Two truths are told,
As happy prologues to the swelling act
Of the imperial theme.–I thank you, gentlemen.

Aside

this supernatural soliciting

Cannot be ill, cannot be good: if ill,
Why hath it given me earnest of success,
Commencing in a truth? I am thane of Cawdor:
If good, why do I yield to that suggestion
Whose horrid image doth unfix my hair
And make my seated heart knock at my ribs,
Against the use of nature? Present fears
Are less than horrible imaginings:
My thought, whose murder yet is but fantastical,
Shakes so my single state of man that function
Is smother’d in surmise, and nothing is
But what is not.

In his play ‘Macbeth’ Shakespeare uses language features to show in-depth display of Macbeth’s confused/unsure state of mind. “This supernatural soliciting cannot be ill, cannot be good: if ill, why hath it given me earnest of success, commencing in a truth?” Shakespeare uses questions to convey Macbeth’s unsure thoughts.
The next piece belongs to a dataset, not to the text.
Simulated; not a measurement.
{"material": "amorphous Ge₁₅In₁₃Se₇₂", "nominal_atomic_percent": {"Ge": 15.0, "In": 13.0, "Se": 72.0}, "how_its_cells_were_made": "A learned potential (a NEP) cooled 6 melts of about 100 atoms (starting temperature 1200 K) at 0.7 K/ps, under 0.3 GPa, and another, PET-MAD, annealed them. VASP, in r²SCAN+rVV10 without spin, then relaxed each glass's atoms and volume at 0 K. The melts were cooled under a load, which was chosen to bring six trial glasses near their measured densities. So fast a quench leaves more disorder than a real glass has, and the composition may really crystallise or unmix.", "cell": "Number 6 of 6. One cell's values scatter about the glass's.", "atoms_in_the_cell": {"Ge": 15, "In": 14, "Se": 74}, "structure": {"method": "A learned potential's quench, last relaxed in r²SCAN+rVV10 by our DFT code.", "cubic_cell_side_angstrom": 14.431, "positions_angstrom": {"Ge": [[9.35, 7.43, 10.19], [10.89, 8.59, 2.69], [9.04, 0.81, 5.83], [8.44, 12.48, 7.1], [4.68, 3.65, 10.71], [0.62, 4.63, 0.66], [6.44, 7.74, 12.35], [1.98, 13.52, 3.75], [10.01, 14.38, 0.38], [4.7, 9.18, 0.93], [1.74, 9.24, 0.34], [13.81, 13.98, 10.05], [3.22, 10.44, 8.13], [14.18, 1.63, 7.17], [10.4, 3.37, 0.48]], "In": [[1.44, 4.33, 8.17], [4.95, 1.51, 4.06], [1.68, 7.87, 6.31], [6.98, 10.28, 9.63], [6.22, 14.23, 1.38], [7.5, 8.02, 2.29], [10.47, 3.74, 10.99], [2.87, 2.3, 1.11], [9.82, 9.51, 5.72], [13.91, 4.71, 4.84], [5.48, 0.79, 12.41], [2.23, 1.37, 10.95], [10.56, 6.79, 14.02], [13.91, 10.86, 5.27]], "Se": [[13.79, 1.96, 10.77], [13.06, 5.15, 2.29], [1.5, 13.33, 10.69], [2.5, 3.97, 11.47], [12.0, 5.65, 6.29], [2.04, 1.82, 7.82], [2.7, 4.91, 1.6], [11.78, 4.26, 13.18], [5.53, 13.43, 3.71], [10.51, 9.26, 11.16], [5.86, 6.18, 3.16], [14.13, 13.15, 4.06], [2.88, 12.64, 1.73], [8.81, 13.9, 2.49], [4.66, 7.09, 10.83], [9.77, 12.52, 13.38], [1.88, 5.27, 5.75], [5.07, 2.9, 6.24], [6.28, 10.34, 2.19], [13.46, 2.13, 5.03], [11.58, 8.79, 7.43], [7.77, 8.03, 8.56], [11.31, 10.65, 3.75], [1.75, 7.57, 13.08], [5.58, 2.35, 1.6], [1.4, 6.21, 9.86], [12.11, 12.07, 13.08], [7.09, 0.0, 6.94], [4.81, 1.37, 9.87], [12.1, 7.97, 12.27], [1.75, 9.76, 9.9], [12.77, 7.44, 1.58], [5.69, 7.11, 0.08], [12.28, 12.27, 10.75], [9.32, 5.22, 1.33], [3.39, 12.63, 5.44], [12.64, 10.87, 7.56], [8.48, 0.89, 10.23], [11.73, 2.17, 2.06], [7.54, 10.67, 5.9], [0.12, 8.53, 4.45], [8.83, 1.85, 14.03], [5.57, 5.47, 9.41], [4.92, 11.78, 9.01], [14.32, 10.62, 0.95], [12.3, 0.4, 0.6], [1.69, 11.92, 7.01], [6.9, 9.99, 12.26], [8.37, 6.31, 12.12], [2.88, 8.56, 2.31], [9.53, 9.02, 0.76], [7.8, 3.09, 10.53], [8.53, 1.58, 3.6], [13.24, 3.24, 8.8], [3.13, 0.65, 13.42], [6.22, 6.33, 5.45], [0.98, 12.62, 0.34], [10.38, 13.31, 5.93], [6.26, 3.39, 12.57], [2.28, 1.49, 3.65], [7.04, 4.2, 6.09], [10.2, 4.36, 5.49], [4.04, 8.65, 6.88], [9.93, 2.62, 7.11], [10.76, 1.15, 10.82], [8.93, 12.01, 9.34], [0.36, 2.42, 0.07], [10.7, 5.7, 9.33], [6.7, 13.27, 13.49], [13.16, 14.04, 7.77], [0.4, 8.18, 8.78], [3.55, 10.3, 13.6], [14.39, 6.08, 13.32], [9.45, 7.37, 4.15]]}}, "density": {"method": "The volume that VASP's r²SCAN+rVV10 gave after the learned potential's quench.", "known_error": "It was about 4% under the measured density in 32 chalcogenide glasses and films.", "g_per_cm3": 4.72}, "thermal_conductivity": {"method": "Calculated by the harmonic theory of Allen and Feldman, in r²SCAN+rVV10 without spin, by our plane-wave PAW DFT code. That relaxed the cell's atoms again at its volume, to 0.003 eV/Å, and found its force constants by perturbation theory, at 300 eV and Γ. They were interpolated to 4×4×4 wavevectors, with the long-ranged forces of the Born charges. A mode's diffusivity sums its couplings to the others by the heat flux, and we gave that sum's delta function a Gaussian's standard deviation of 0.38 meV, which is four spacings of the lower half of the modes. The modes have Bose–Einstein statistics, and the structure is frozen at every temperature. Anharmonicity, the long free paths of sound waves, any electrons' heat and a film's interfaces are left out.", "known_error": "It usually reads low, and it failed its check on changes. For about 35 chalcogenide glasses and films at room temperature, it gave a median of about 0.75 of the measured value, and 0.6 to 1.15 for eight in ten. Most bulk selenides read about 0.7, as did Ge₂Sb₂Te₅, the best-measured film, while one laboratory's films and two Te-rich glasses mostly read high. It followed the changes among bulk Ge–Ga–Se glasses, but among like tellurides it did worse than assuming none. Other temperatures are unchecked, and many such glasses soften or crystallise below 600 K.", "at_300_k_w_per_m_k": 0.144, "along_x_y_and_z_at_300_k_w_per_m_k": [0.158, 0.143, 0.133], "by_temperature_w_per_m_k": {"100 K": 0.131, "150 K": 0.139, "200 K": 0.142, "250 K": 0.143, "300 K": 0.144, "400 K": 0.145, "500 K": 0.146, "600 K": 0.146}}, "dielectric_response": {"method": "Perturbation theory in r²SCAN+rVV10 by our DFT code, on one shifted k-point, with the ions' part from the harmonic modes at Γ. One soft mode can dominate that part in a cell.", "known_error": "These weren't checked against measurements, and defect levels in a quenched cell's gap can inflate them. In 99 chalcogenide cells the electronic constant was a median 6% above that of a method in VASP, and the static one 9%. In this cell, the program warned that the k-points may be too few for this response.", "electronic_dielectric_constant": 7.56, "static_dielectric_constant": 12.9, "mean_born_charges_e": {"Ge": 2.43, "In": 2.84, "Se": -1.03}}, "run_times": ["r²SCAN+rVV10 relaxation, perturbation theory with a field and Allen–Feldman sums in our DFT code (103 atoms): 1,238 s on 16 vCPUs (AMD EPYC)."]}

He is wondering how the witches could be speaking truth when they are evil. The is wondering if he will become king because the witches have told the . “I am the thane of Cawdor: if good, why do I yield to that suggestion whose horrid image doth unfix my hair and make my seated heart knock at my ribs.” Shakespeare is explaining through this sentence structure that Macbeth is confused about why he relishes the thought of killing King Duncan. He is wondering how if he is supposed to be the righteous Thane of Cawdor that he is capable of liking the suggestion of Duncan’s death. Shakespeare uses the idiom “Doth unfix my hair,” or “makes my hair stand on end,” in new English, to show that Macbeth is frightened by the thought of killing Duncan. Shakespeare uses the metaphor “… and make my seated heart knock at my ribs,” to show that the thought of killing Duncan is going against all of what Macbeth believes in.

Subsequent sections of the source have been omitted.